- TASK TO CARRY OUT
Print every record exactly.

- SUPPLIED MATERIAL
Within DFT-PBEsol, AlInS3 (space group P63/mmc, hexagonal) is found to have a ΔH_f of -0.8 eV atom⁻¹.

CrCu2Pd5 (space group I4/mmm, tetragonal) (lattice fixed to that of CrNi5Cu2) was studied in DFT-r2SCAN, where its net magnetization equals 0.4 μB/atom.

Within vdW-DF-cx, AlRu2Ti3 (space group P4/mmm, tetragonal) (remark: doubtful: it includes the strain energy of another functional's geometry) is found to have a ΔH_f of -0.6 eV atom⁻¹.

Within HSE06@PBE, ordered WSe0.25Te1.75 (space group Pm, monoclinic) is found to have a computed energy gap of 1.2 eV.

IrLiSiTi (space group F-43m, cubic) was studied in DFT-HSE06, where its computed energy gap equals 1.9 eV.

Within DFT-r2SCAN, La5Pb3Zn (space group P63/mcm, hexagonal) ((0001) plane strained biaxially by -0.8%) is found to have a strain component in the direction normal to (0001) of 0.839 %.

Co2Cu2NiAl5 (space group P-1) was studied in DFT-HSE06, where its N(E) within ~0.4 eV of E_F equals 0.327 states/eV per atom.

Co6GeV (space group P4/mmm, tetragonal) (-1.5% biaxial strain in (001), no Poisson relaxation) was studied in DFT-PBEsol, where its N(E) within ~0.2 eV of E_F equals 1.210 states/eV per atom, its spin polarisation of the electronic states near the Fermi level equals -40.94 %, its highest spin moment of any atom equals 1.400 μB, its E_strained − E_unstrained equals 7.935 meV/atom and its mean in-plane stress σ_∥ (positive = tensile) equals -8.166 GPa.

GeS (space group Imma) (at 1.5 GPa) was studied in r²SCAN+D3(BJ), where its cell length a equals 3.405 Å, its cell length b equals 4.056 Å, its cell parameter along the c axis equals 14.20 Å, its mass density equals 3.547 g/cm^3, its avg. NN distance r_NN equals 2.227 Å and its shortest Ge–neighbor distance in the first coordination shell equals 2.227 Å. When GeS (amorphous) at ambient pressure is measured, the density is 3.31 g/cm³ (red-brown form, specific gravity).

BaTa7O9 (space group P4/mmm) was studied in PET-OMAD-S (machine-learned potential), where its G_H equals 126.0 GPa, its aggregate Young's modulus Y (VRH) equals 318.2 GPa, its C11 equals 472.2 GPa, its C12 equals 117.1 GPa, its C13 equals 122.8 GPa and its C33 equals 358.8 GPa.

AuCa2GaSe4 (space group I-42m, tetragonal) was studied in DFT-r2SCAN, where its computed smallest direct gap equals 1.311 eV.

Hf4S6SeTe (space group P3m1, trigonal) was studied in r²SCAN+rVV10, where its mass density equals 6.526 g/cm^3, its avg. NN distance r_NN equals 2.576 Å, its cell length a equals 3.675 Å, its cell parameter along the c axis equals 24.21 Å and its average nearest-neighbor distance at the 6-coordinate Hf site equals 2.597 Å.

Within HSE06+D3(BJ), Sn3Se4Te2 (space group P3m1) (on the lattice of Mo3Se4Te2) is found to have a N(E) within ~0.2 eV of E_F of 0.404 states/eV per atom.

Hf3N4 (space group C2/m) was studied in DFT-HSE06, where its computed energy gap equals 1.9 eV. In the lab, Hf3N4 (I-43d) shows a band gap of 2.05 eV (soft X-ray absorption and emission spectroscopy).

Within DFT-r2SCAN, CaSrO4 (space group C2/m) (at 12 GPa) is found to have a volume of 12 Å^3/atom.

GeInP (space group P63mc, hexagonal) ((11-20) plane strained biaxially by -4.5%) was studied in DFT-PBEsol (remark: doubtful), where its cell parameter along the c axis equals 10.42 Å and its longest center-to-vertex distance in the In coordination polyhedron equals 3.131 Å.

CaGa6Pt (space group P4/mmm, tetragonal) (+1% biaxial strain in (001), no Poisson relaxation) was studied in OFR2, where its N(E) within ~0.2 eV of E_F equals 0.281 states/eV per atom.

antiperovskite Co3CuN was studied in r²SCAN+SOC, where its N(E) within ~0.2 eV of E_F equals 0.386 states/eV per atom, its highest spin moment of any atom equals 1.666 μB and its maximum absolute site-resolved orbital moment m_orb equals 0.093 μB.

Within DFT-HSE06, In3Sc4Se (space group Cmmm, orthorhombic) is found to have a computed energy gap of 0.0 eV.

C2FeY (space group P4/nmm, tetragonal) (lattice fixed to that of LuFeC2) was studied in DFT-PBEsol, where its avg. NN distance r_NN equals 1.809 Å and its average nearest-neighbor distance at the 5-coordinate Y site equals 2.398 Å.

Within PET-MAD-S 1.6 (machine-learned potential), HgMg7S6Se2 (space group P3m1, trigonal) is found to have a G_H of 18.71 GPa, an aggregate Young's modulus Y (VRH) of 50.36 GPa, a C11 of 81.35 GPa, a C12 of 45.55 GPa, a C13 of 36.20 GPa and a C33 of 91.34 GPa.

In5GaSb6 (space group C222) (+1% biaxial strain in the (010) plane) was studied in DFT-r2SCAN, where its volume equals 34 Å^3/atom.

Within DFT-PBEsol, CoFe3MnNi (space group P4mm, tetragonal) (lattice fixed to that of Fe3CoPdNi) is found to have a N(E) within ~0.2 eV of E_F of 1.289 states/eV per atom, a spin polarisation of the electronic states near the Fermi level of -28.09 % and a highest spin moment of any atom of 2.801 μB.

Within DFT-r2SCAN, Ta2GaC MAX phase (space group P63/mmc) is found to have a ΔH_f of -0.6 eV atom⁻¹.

- ANSWER BELOW
Within DFT-PBEsol, AlInS3 (space group P63/mmc, hexagonal) is found to have a ΔH_f of -0.8 eV atom⁻¹.

CrCu2Pd5 (space group I4/mmm, tetragonal) (lattice fixed to that of CrNi5Cu2) was studied in DFT-r2SCAN, where its net magnetization equals 0.4 μB/atom.

Within vdW-DF-cx, AlRu2Ti3 (space group P4/mmm, tetragonal) (remark: doubtful: it includes the strain energy of another functional's geometry) is found to have a ΔH_f of -0.6 eV atom⁻¹.

Within HSE06@PBE, ordered WSe0.25Te1.75 (space group Pm, monoclinic) is found to have a computed energy gap of 1.2 eV.

IrLiSiTi (space group F-43m, cubic) was studied in DFT-HSE06, where its computed energy gap equals 1.9 eV.

Within DFT-r2SCAN, La5Pb3Zn (space group P63/mcm, hexagonal) ((0001) plane strained biaxially by -0.8%) is found to have a strain component in the direction normal to (0001) of 0.839 %.

Co2Cu2NiAl5 (space group P-1) was studied in DFT-HSE06, where its N(E) within ~0.4 eV of E_F equals 0.327 states/eV per atom.

Co6GeV (space group P4/mmm, tetragonal) (-1.5% biaxial strain in (001), no Poisson relaxation) was studied in DFT-PBEsol, where its N(E) within ~0.2 eV of E_F equals 1.210 states/eV per atom, its spin polarisation of the electronic states near the Fermi level equals -40.94 %, its highest spin moment of any atom equals 1.400 μB, its E_strained − E_unstrained equals 7.935 meV/atom and its mean in-plane stress σ_∥ (positive = tensile) equals -8.166 GPa.

GeS (space group Imma) (at 1.5 GPa) was studied in r²SCAN+D3(BJ), where its cell length a equals 3.405 Å, its cell length b equals 4.056 Å, its cell parameter along the c axis equals 14.20 Å, its mass density equals 3.547 g/cm^3, its avg. NN distance r_NN equals 2.227 Å and its shortest Ge–neighbor distance in the first coordination shell equals 2.227 Å. When GeS (amorphous) at ambient pressure is measured, the density is 3.31 g/cm³ (red-brown form, specific gravity).

BaTa7O9 (space group P4/mmm) was studied in PET-OMAD-S (machine-learned potential), where its G_H equals 126.0 GPa, its aggregate Young's modulus Y (VRH) equals 318.2 GPa, its C11 equals 472.2 GPa, its C12 equals 117.1 GPa, its C13 equals 122.8 GPa and its C33 equals 358.8 GPa.

AuCa2GaSe4 (space group I-42m, tetragonal) was studied in DFT-r2SCAN, where its computed smallest direct gap equals 1.311 eV.

Hf4S6SeTe (space group P3m1, trigonal) was studied in r²SCAN+rVV10, where its mass density equals 6.526 g/cm^3, its avg. NN distance r_NN equals 2.576 Å, its cell length a equals 3.675 Å, its cell parameter along the c axis equals 24.21 Å and its average nearest-neighbor distance at the 6-coordinate Hf site equals 2.597 Å.

Within HSE06+D3(BJ), Sn3Se4Te2 (space group P3m1) (on the lattice of Mo3Se4Te2) is found to have a N(E) within ~0.2 eV of E_F of 0.404 states/eV per atom.

Hf3N4 (space group C2/m) was studied in DFT-HSE06, where its computed energy gap equals 1.9 eV. In the lab, Hf3N4 (I-43d) shows a band gap of 2.05 eV (soft X-ray absorption and emission spectroscopy).

Within DFT-r2SCAN, CaSrO4 (space group C2/m) (at 12 GPa) is found to have a volume of 12 Å^3/atom.

GeInP (space group P63mc, hexagonal) ((11-20) plane strained biaxially by -4.5%) was studied in DFT-PBEsol (remark: doubtful), where its cell parameter along the c axis equals 10.42 Å and its longest center-to-vertex distance in the In coordination polyhedron equals 3.131 Å.

CaGa6Pt (space group P4/mmm, tetragonal) (+1% biaxial strain in (001), no Poisson relaxation) was studied in OFR2, where its N(E) within ~0.2 eV of E_F equals 0.281 states/eV per atom.

antiperovskite Co3CuN was studied in r²SCAN+SOC, where its N(E) within ~0.2 eV of E_F equals 0.386 states/eV per atom, its highest spin moment of any atom equals 1.666 μB and its maximum absolute site-resolved orbital moment m_orb equals 0.093 μB.

Within DFT-HSE06, In3Sc4Se (space group Cmmm, orthorhombic) is found to have a computed energy gap of 0.0 eV.

C2FeY (space group P4/nmm, tetragonal) (lattice fixed to that of LuFeC2) was studied in DFT-PBEsol, where its avg. NN distance r_NN equals 1.809 Å and its average nearest-neighbor distance at the 5-coordinate Y site equals 2.398 Å.

Within PET-MAD-S 1.6 (machine-learned potential), HgMg7S6Se2 (space group P3m1, trigonal) is found to have a G_H of 18.71 GPa, an aggregate Young's modulus Y (VRH) of 50.36 GPa, a C11 of 81.35 GPa, a C12 of 45.55 GPa, a C13 of 36.20 GPa and a C33 of 91.34 GPa.

In5GaSb6 (space group C222) (+1% biaxial strain in the (010) plane) was studied in DFT-r2SCAN, where its volume equals 34 Å^3/atom.

Within DFT-PBEsol, CoFe3MnNi (space group P4mm, tetragonal) (lattice fixed to that of Fe3CoPdNi) is found to have a N(E) within ~0.2 eV of E_F of 1.289 states/eV per atom, a spin polarisation of the electronic states near the Fermi level of -28.09 % and a highest spin moment of any atom of 2.801 μB.

Within DFT-r2SCAN, Ta2GaC MAX phase (space group P63/mmc) is found to have a ΔH_f of -0.6 eV atom⁻¹.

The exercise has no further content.